Texas does not require a person to have a License to Carry or other documentation in order to carry a loaded handgun in a vehicle if the vehicle is owned by the person or under the person’s control. The said gun must be “concealed” or out of plain sight to be lawfully carried. Many gun owners carry firearms in a vehicle as a means of protection, but interpretations of the law can become confusing when you introduce extenuating circumstances, such as minors.
SMB Defense Lawyer, Shawn McDonald walks through some scenarios on vehicle gun safety and minors to explain what legal responsibility you have as a gun-owning parent in the state of Texas.
For instance, what liability do you have if a minor accesses a firearm in your parked vehicle and harms someone with it? If a child garners access to your firearms, they cannot be violating any law to obtain the firearm, such as breaking into your car or committing a left. Texas law provides gun owners protection against the above example.

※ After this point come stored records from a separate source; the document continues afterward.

Calculated properties

SrLaTeSe (space group #160); r2SCAN+rVV10; Fermi-level DOS projected onto Sr 4d orbitals (per eV per Sr atom) 0.35; Fermi-level DOS projected onto La 5d orbitals (per eV per La atom) 1.14; Fermi-level DOS projected onto La 4f orbitals (per eV per La atom) 0.18; Fermi-level DOS projected onto Te 5s orbitals (per eV per Te atom) 0.003; Fermi-level DOS projected onto Te 5p orbitals (per eV per Te atom) 0.072; Fermi-level DOS projected onto Se 4p orbitals (per eV per Se atom) 0.061
RuRhPt<sub>6</sub> (space group #12); DFT-r2SCAN; density of states at the Fermi level 1.31 per eV per atom
Pa<sub>2</sub>NpO<sub>6</sub> (space group #164); r2SCAN+U; E<sub>form</sub> -3.93 eV atom⁻¹
K<sub>3</sub>Cu<sub>2</sub>NiF<sub>9</sub> (space group #5); r2SCAN+U; volume per atom 13.1 Å³ per atom
MgRh<sub>2</sub>Ga<sub>2</sub> (space group #127); DFT-r2SCAN; intraband plasma frequency 4.97 eV; Fermi velocity v<sub>F</sub> (rms) 7.36 ×10⁵ m/s; electrical resistivity times electron MFP 15.1 ×10⁻¹⁶ Ω m²; minimum plasma frequency 4.76 eV; maximum Drude plasma frequency 5.07 eV; best-axis ρλ 14.9 ×10⁻¹⁶ Ω m²
RhPd<sub>12</sub>Pt<sub>3</sub> (space group #123); DFT-r2SCAN; volume magnetization μ<sub>0M</sub> 0.33 T; spin polarisation at the Fermi level -38 %
Mg<sub>4</sub>Au<sub>2</sub>Ga (space group #166); DFT-r2SCAN; real part of the dielectric function at 633 nm -28; imaginary part of the relative permittivity at 633 nm 24
Aurivillius-phase strontium bismuth tantalum oxide (space group #36); DFT-r2SCAN; energy separation between the two highest valence bands 0.00 eV
CeFe2GeO6 (space group C2/m); r2SCAN+U shifted to the HSE06 gap; n (λ = 589 nm, E at 47° to a) 2.34; refractive index for 589 nm light polarised parallel to the b-axis 2.36; index of refraction at 589 nm for light polarized 14° from the c-axis 2.37
LaGaGe (space group #9); DFT-r2SCAN; λ<sub>dip</sub> (reflectance) 550 nm; R at the reflectance dip 44 %
Ba3AgSb2O9 (space group P-3m1); DFT-r2SCAN; average Bader volume of Ag 13.4 Å^3; average Bader volume of Ba 22.2 Å^3; average Bader volume of Sb 9.1 Å^3; average Bader volume of O 13.1 Å^3
HoBiI<sub>6</sub> (space group #5); r2SCAN+rVV10 shifted to the HSE06 gap; n(589 nm, E ⊥ ab) 2.44; refractive index for 589 nm light polarised parallel to the b-axis 2.51; n (E ∥ a, λ = 589 nm) 2.51
CaMgPdGa<sub>2</sub> (space group #44); DFT-r2SCAN; elastic modulus c<sub>11</sub> 77.3 GPa; elastic modulus c<sub>12</sub> 53.9 GPa; elastic modulus c<sub>13</sub> 61.3 GPa; elastic modulus c<sub>22</sub> 81.0 GPa; elastic modulus c<sub>23</sub> 58.3 GPa; elastic modulus c<sub>33</sub> 95.9 GPa
Y2MgTe4 (space group C2/m); r2SCAN+rVV10; elastic modulus c<sub>44</sub> 28.7 GPa; elastic modulus c<sub>55</sub> 27.4 GPa; elastic modulus c<sub>66</sub> 14.8 GPa; elastic modulus c<sub>15</sub> -2.7 GPa; elastic modulus c<sub>25</sub> 3.8 GPa; elastic modulus c<sub>35</sub> 4.5 GPa
TlCoIrCl<sub>6</sub> (space group #5); r2SCAN+U+rVV10; electron effective mass for density of states calculations 14 m_0; effective density of states in the conduction band at 300 K 1.4e+21 cm^-3; energy difference from the first conduction band to the next with the same spin 0.08 eV; hole eff. mass 3.5 m_0; valence-band density-of-states effective mass 7.0 m_0; effective DOS N<sub>v</sub> (T = 300 K) 4.6e+20 cm^-3
LaMgIrIn<sub>3</sub> (space group #51); DFT-r2SCAN; L* 81; CIE 1976 a* coordinate -3; yellowness (b*) 6; CIE 1976 a,b chroma 7
NaTaBr<sub>6</sub> (space group #148); r2SCAN+rVV10 shifted to the HSE06 gap; ordinary-ray index of refraction at a wavelength of 589 nm 2.37; refractive index along the c axis at 589 nm 2.41
Mg<sub>3</sub>TiPt<sub>4</sub> (space group #123); DFT-r2SCAN; real part of the dielectric function at 633 nm -8.6; imaginary part of the relative permittivity at 633 nm 17
Nb2MnSi2 (space group P4/mbm); DFT-r2SCAN; E<sub>form</sub> -0.61 eV atom⁻¹
Y<sub>4</sub>Ag<sub>3</sub>Sn (space group #139); DFT-r2SCAN; interband part of Im ε(ω) at a photon energy of 3 eV 10; interband part of Im ε(ω) at a photon energy of 5 eV 6.8
(CNS<sub>3</sub>Br)(AsF<sub>6</sub>) (space group #2); r2SCAN+rVV10; electron effective mass for density of states calculations 9.7 m_0; effective density of states in the conduction band at 300 K 7.6e+20 cm^-3; spacing of the two lowest CBs 1.42 eV; hole eff. mass 9.9 m_0; valence-band density-of-states effective mass 9.1 m_0; effective DOS N<sub>v</sub> (T = 300 K) 6.9e+20 cm^-3
Li<sub>2</sub>CoSi<sub>2</sub>O<sub>6</sub> (space group #43); r2SCAN+U; electron effective mass for density of states calculations 12 m_0; effective density of states in the conduction band at 300 K 1.1e+21 cm^-3; energy difference from the first conduction band to the next with the same spin 0.00 eV; valence-band density-of-states effective mass 19 m_0; effective DOS N<sub>v</sub> (T = 300 K) 2e+21 cm^-3; separation of the two highest valence bands in the VBM spin channel 0.00 eV
Ag<sub>3</sub>Ga<sub>5</sub> (space group #44); DFT-r2SCAN; width of the hyperbolic region 0.00 eV; mean interband ε″ (800–2500 nm) 79
Y3Au2Al4 (space group C2/m); DFT-r2SCAN; d<sub>NN</sub>(Au–Al) 2.60 Å; d<sub>NN</sub>(Y–Al) 3.00 Å; d<sub>NN</sub>(Y–Au) 3.06 Å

Here’s another scenario. What if you are traveling with a minor (your child or someone else’s) in your vehicle and that minor accesses your gun and injures himself or someone else? McDonald comments that even if that minor does not injure another party, you could be charged if someone calls law enforcement. At that point, you would made a “readily dis-chargeable firearm” available to a minor without implementing a safeguard in place to prevent accessibility.
Under Texas law, parents must safely secure firearms from minors, and it’s a serious offense if you are inattentive or unintentionally reckless. As the parent and the gun owner, you must prevent firearms “access” to minors by all means necessary to reduce your liability. Not only for your liability but for the safety of others. You should be mindful of human life by maintaining strict safeguards for your firearms.